An Introduction to java.util.regex - Lesson 1

by Dirk Schreckmann

This series of lessons covering regular expressions in Java was modeled after the tutorial created to teach the com.stevesoft.pat package1. The com.stevesoft.pat package is available for download and use from JavaRegex.com. It's an excellent alternative package to harvest the power of regular expressions in Java.

Part 1: Basic Pattern Elements

What is a regular expression and what are they good for?

For the purposes of this tutorial, let's loosely define a regular expression as a pattern of text. For a more formal definition of regular expression, try a search on google for Chomsky + hierarchy + regular + expression.

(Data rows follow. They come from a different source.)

At the DFT (r2SCAN) level, rhombohedral Sc4Rh2PdIn in R-3m shows a calculated bandgap of 0.00 eV.
According to hybrid DFT (HSE06), monoclinic K2NaYBr6 in P21/c has a calculated bandgap of 5.77 eV.
At the hybrid DFT (HSE06) level, matlockite-type europium oxychloride shows a calculated bandgap of 2.54 eV.
At the DFT (r2SCAN) level, tetragonal YPdPt4Al2 in I4/mmm shows a calculated bandgap of 0.00 eV.
At the hybrid DFT (HSE06) level, trigonal YGaNpO6 in P-31c shows a calculated bandgap of 3.78 eV.
At the hybrid DFT (HSE06) level, monoclinic Na3Bi2ScO6 in C2/m shows a calculated bandgap of 2.72 eV.
According to hybrid DFT (HSE06), monoclinic Na2SrMg(PO4)2 in C2/c has a calculated bandgap of 7.12 eV.
At the DFT (r2SCAN) level, rhombohedral Ca3Pd2Ga7 in R-3m shows a calculated bandgap of 0.00 eV.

Regular expressions can be used to verify a data input format (such as a phone number, a zip code, an email address, a social security number, or even the JavaRanch naming policy), to search for text data that matches a specified pattern, or to find potential grammatical errors such as repetitious words (which a spell checking algorithm might not find).

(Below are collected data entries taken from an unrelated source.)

| Formula | Symmetry | System | Functional | Remark | Valence band maximum below the vacuum level [eV] | experiment |
|---|---|---|---|---|---|---|
| M'-type YTaO4 | - | (010) surface plane, slab thickness = 16.6 Å | LDA | - | 7.7 | - |
| BaCa2S3 | P-3m1 | (11-20) surface plane, slab thickness = 6.2 Å | HSE06@PBE | - | 4.5 | - |
| 3R-MoSe2 | - | nanosheet, 2-layer | LDA | doubtful | 5.3 | - |
| Al2PAs | R3m | (11-20) surface, 11.9 Å film | PBE+D3(BJ) | - | 5.6 | - |
| β-TaNO | P21/c | (001) surface, 10.3 Å film | PBEsol | - | 7.0 | - |
| GaS | P63mc | nanosheet, 3-layer | PBE+D3(BJ) | - | 5.8 | GaS (P63/mmc): ionisation energy = 6.5 eV |
| Ca4ZnO5 | I4/m | (110) surface plane, slab thickness = 10.6 Å | PBE | - | 3.6 | - |
| MgCd2O3 | P3m1 | (11-20) surface plane, slab thickness = 6.9 Å | RPBE | - | 5.5 | - |
| In6Se5S | Cm | nanosheet, 2-layer | r²SCAN+rVV10 | doubtful | 6.0 | - |
| WMoO4 | - | sheet | TPSS | - | 6.6 | - |
| Hf2Pt2Se3S5 | - | nanosheet | HSE06 | - | 6.2 | - |
| LiBiSeTe | Pmn21 | (100) surface plane, slab thickness = 6.7 Å | HSE06@PBE | - | 5.2 | - |
| sphalerite-type CdSe | - | (110) surface plane, slab thickness = 13.1 Å | LDA | - | 5.8 | CdSe (wurtzite, P63mc): ionisation energy = 6.62 eV ((110) face, photothreshold) |
| SrH4O3 | Pmc21 | nanosheet, 2-layer | revPBE+D3(BJ) | - | 6.2 | - |
| TiSnS4 | Imma | (110) surface, 10.0 Å film | LDA | - | 6.4 | - |
| CdZn4S4Se | R3m | (11-20) surface plane, slab thickness = 5.9 Å | PBEsol | - | 6.1 | - |
| γ-AlH3 | - | (010) surface plane, slab thickness = 7.3 Å | revPBE+D3(BJ) | doubtful: the cells may differ in a second way, such as a distortion that only some of them made, so their differences needn't come from the stated change | 7.0 | - |
| TiGeO4 | Cmmm | (010) surface plane, slab thickness = 12.9 Å | r2SCAN | - | 8.1 | - |
| AlBAs2 | R3m | (11-20) surface, 16.7 Å film | LDA | - | 4.9 | - |
| matlockite-type YOCl | - | (100) surface plane, slab thickness = 7.8 Å | LDA | - | 6.3 | - |
| Cd3Hg3S3TeSe2 | P31m | (10-10) surface plane, slab thickness = 6.4 Å | PBE | - | 5.7 | - |
| SnSSe | Cm | sheet, 1 layer | PBE+D3 | doubtful | 6.2 | - |
| LiAlO2 | P41212 | (001) surface plane, slab thickness = 4.7 Å | LDA | - | 6.4 | - |
| CaInAlO4 | R3m | (11-20) surface plane, slab thickness = 8.5 Å | PBEsol | - | 5.0 | - |
| MgTaNbO6 | P-421m | (100) surface, 9.5 Å film | PBEsol | - | 8.0 | - |
| In4Ga2Se5S | - | neutral gallium antisite on the indium site (GaIn) (site 2 of 4) in a sheet, 36-atom supercell | HSE06@PBE | doubtful | 6.3 | - |
| α-quartz SiO2 | P3121 | (0001) surface plane, slab thickness = 11.0 Å | HSE06@PBE | - | 9.8 | SiO2 (amorphous): ionisation energy = 9.4 eV |
| SnSe | - | (001)-oriented slab, roughly 12 angstroms thick | r²SCAN+rVV10 | - | 4.3 | - |
| GaAlN2 | Pmn21 | (100) surface plane, slab thickness = 6.3 Å | PBE | - | 5.8 | - |
| ScAlN2 | P4/mmm | (110) surface plane, slab thickness = 8.7 Å | rev-vdW-DF2 | - | 3.9 | - |
| GeSe2 | - | neutral selenium antisite on the germanium site (SeGe) in a sheet, 36-atom supercell | HSE06 | - | 5.6 | - |
| BeCdZnSe3 | P3m1 | (11-20) surface plane, slab thickness = 7.9 Å | PBEsol | - | 5.8 | - |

The java.util.regex package provides two classes for comparing a regular expression against an input String (actually against any CharSequence object2). A Pattern object is a compiled representation of a regular expression3. A Matcher object is an engine that performs match operations on a character sequence by interpreting a Pattern4. The Pattern class contains two static factory methods, compile( String ) and compile( String , int ) , that create and return a Pattern object. The Pattern instance method matcher( CharSequence ) creates and returns a Matcher object based on the Pattern instance and the input CharSequence.

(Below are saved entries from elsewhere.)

DFT results

Task: estimate the HSE06 ΔSCF on r2SCAN+rVV10 geometries result for a Hf atom (in C8H21HfO4; bonded to 4 O, and to 2 O of the surface) of reacted Hf(OEt)4 (turned into C8H21HfO4 (with H from the slab, on O)) on silanol-terminated SiO2 (α-cristobalite, (101) face) with 4.9 single ≡Si–OH sites per nm² (θ = 0.61 nm⁻²) (remark: not checked against measurements; other products may be lower; less sure for a transition metal in a compound).
Answer: core-level Hf 4f7/2 binding-energy shift (relative to Hf bonded to 4 O in gaseous Hf(OEt)4) 0.05 eV

Task: estimate the r2SCAN ΔSCF on r2SCAN+rVV10 geometries result for a surface Hf atom (bonded to 7 O, and to Cl of the adsorbate; 1.8 Å below the adsorbate-free surface's top heavy atom) beside intact adsorbed ZrCl4 on hydroxylated m-HfO2(-111) with terminal and bridging OH coverages of 2.3 and 2.3 nm⁻² (θ = 0.76 nm⁻²) (remark: its lab check passed, but had no case like this; at best metastable, as a reacted form is lower; a bond of the surface opens; less sure for a transition metal in a compound).
Answer: hafnium 4f7/2 core-electron binding energy shift (ΔCEBE) from the same level in the substrate 0.13 eV, initial-state contribution to the substrate-referenced hafnium 4f7/2 binding-energy shift 0.04 eV and final-state contribution to the Hf 4f7/2 core-level shift relative to the substrate peak 0.09 eV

We ran r2SCANh on Na2TiTeO6 (space group R3) and found that its enthalpy of formation is -2.1 eV per atom.
We ran PBE0 on rubidium hexafluorohafnate(IV) (space group #164) and found that its enthalpy of formation is -3.6 eV per atom.
When CoLiGe (space group #194) is calculated with r²SCAN, the enthalpy of formation is -0.1 eV per atom.
When GaNiLi2 (space group #216) is calculated with r²SCAN, the enthalpy of formation is -0.3 eV per atom.
We ran r²SCAN on BiLa2O3Br3 (space group #12) and found that its enthalpy of formation is -2.6 eV per atom.
We ran PBE on AlNaS2 (space group #33) and found that its enthalpy of formation is -1.2 eV per atom.
We ran r2SCAN+rVV10 on Ge2TeI2 (space group #166) and found that its enthalpy of formation is -0.2 eV per atom.
We ran r2SCAN+U on Mn3B2F12 (space group #5) and found that its enthalpy of formation is -3.0 eV per atom.
We ran r²SCAN on NaCuZnF6 (space group R-3) and found that its enthalpy of formation is -2.3 eV per atom.
We ran r²SCAN on Be(BF4)F (space group P212121) and found that its enthalpy of formation is -3.2 eV per atom.
When Mn2Cs3F9 (space group #5) is calculated with r2SCAN+U+rVV10, the enthalpy of formation is -3.0 eV per atom.
When cesium uranyl tetrachloride (space group #12) is calculated with r²SCAN, the enthalpy of formation is -2.6 eV per atom.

DFT results

* SnWSe₄ in P2/m, No. 10: rev-vdW-DF2 length of lattice vector a 5.798 angstrom, lattice parameter b 3.587 angstrom, c 6.929 angstrom, crystal density 7.137 g/cm3, average nearest-neighbor distance 2.580 angstrom, β (conventional cell) 93.12 °
* Cu₂CdSnO₄ in C2/m, No. 12, -0.75% (001) biaxial strain: DFT (PBEsol) elastic strain energy 1.188 meV per atom, average of the two in-plane principal stresses (tension taken as positive) -1.672 GPa
* BP in P6₃/mmc, No. 194: DFT-LDA mean atomic volume 15.5 Å³ per atom [measured: BP (F-43m): volume = 11.68 Å³/atom (diffraction)]
* Nb3CrO8 in Immm: SevenNet-l3i5 (machine-learned potential) bulk modulus K 180 GPa
* hexagonal diamond Si, +1% (101̄0) biaxial strain: DFT-LDA elastic strain energy 2.685 meV per atom, average of the two in-plane principal stresses (tension taken as positive) 2.174 GPa
* Ni₃Pd in Cmmm, No. 65: DFT (PBE) total magnetic moment per atom 0.53 Bohr magnetons per atom [measured: Ni0.75Pd0.25 (alloy, Fm-3m): saturation moment per atom = 0.59 μB]
* SrHfO3 in Pm-3m, on the lattice of SrTiO3: GW (G0W0@LDA) calculated lowest direct band-gap energy E_dir 6.160 eV [measured: SrHfO3 (Pnma): band gap = 6.1 eV (film, spectroscopic ellipsometry)]
* Cu₆GaBi in P6̄m2, No. 187, -0.5% (0001) biaxial strain: PET-OMat-S (machine-learned potential) mean atomic volume 14.4 Å³ per atom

First-principles data

When NaIrSe2 (R-3m) is calculated with PET-OMAD-S (machine-learned potential), the mean atomic volume is 20.1 Å3/atom.
When rutile germania (P42/mnm) (biaxially strained by -1% in the (110) plane) is calculated with r2SCAN, the mean atomic volume is 9.2 Å3/atom. In the lab, unstrained GeO2 (P42/mnm) shows a volume of 9.26 Å³/atom (diffraction).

Four methods are available to a Matcher object to match part or all of an input String against a regular expression pattern. From the Matcher class documentation4:

Each of these methods will return true if the pattern matched part or all of the input String as appropriate. As a side effect, the find methods set internal state information in the Matcher object that is used to track the last location where a match occurred.


Plain Text

The most basic regular expression is a literal text string. The alphanumeric characters are interpreted literally1.

The word "shells" can be found in a String as follows:

    String input = "She sells sea shells by the sea shore." ;
    
    // Create a Pattern object.  A Pattern is a 
    // compiled representation of a regular expression.
    Pattern pattern = Pattern.compile( "shells" );
    
    // Create a Matcher object.  A Matcher is an engine that 
    // performs match operations on a character sequence by 
    // interpreting a Pattern.
    Matcher matcher = pattern.matcher( input );
    
    System.out.println( matcher.matches() );
    // Prints false.  matcher.matches() attempts to 
    // match the entire input sequence against the pattern.  
    // The match would have succeeded, if the pattern described 
    // the entire input String.
    
    System.out.println( matcher.lookingAt() );
    // Prints false.  matcher.lookingAt() attempts to 
    // match the input sequence, starting at the beginning, 
    // against the pattern.  The match would have succeeded, 
    // if the pattern were "She".
    
    System.out.println( matcher.find() );
    // Prints true.  matcher.find() attempts to find 
    // the next subsequence of the input sequence that 
    // matches the pattern.

Matcher and Pattern objects have methods to return the parts of an input String matched against a pattern. The String group() method of the Matcher class returns the input subsequence matched by the previous match4. The String[] split( CharSequence ) method of the Pattern class splits the specified input character sequence around matches of a pattern3. (Since Java 1.4, String objects also have two split methods that take a regular expression as a parameter and split the String object around matches of the regular expression, returning a String array of the result.)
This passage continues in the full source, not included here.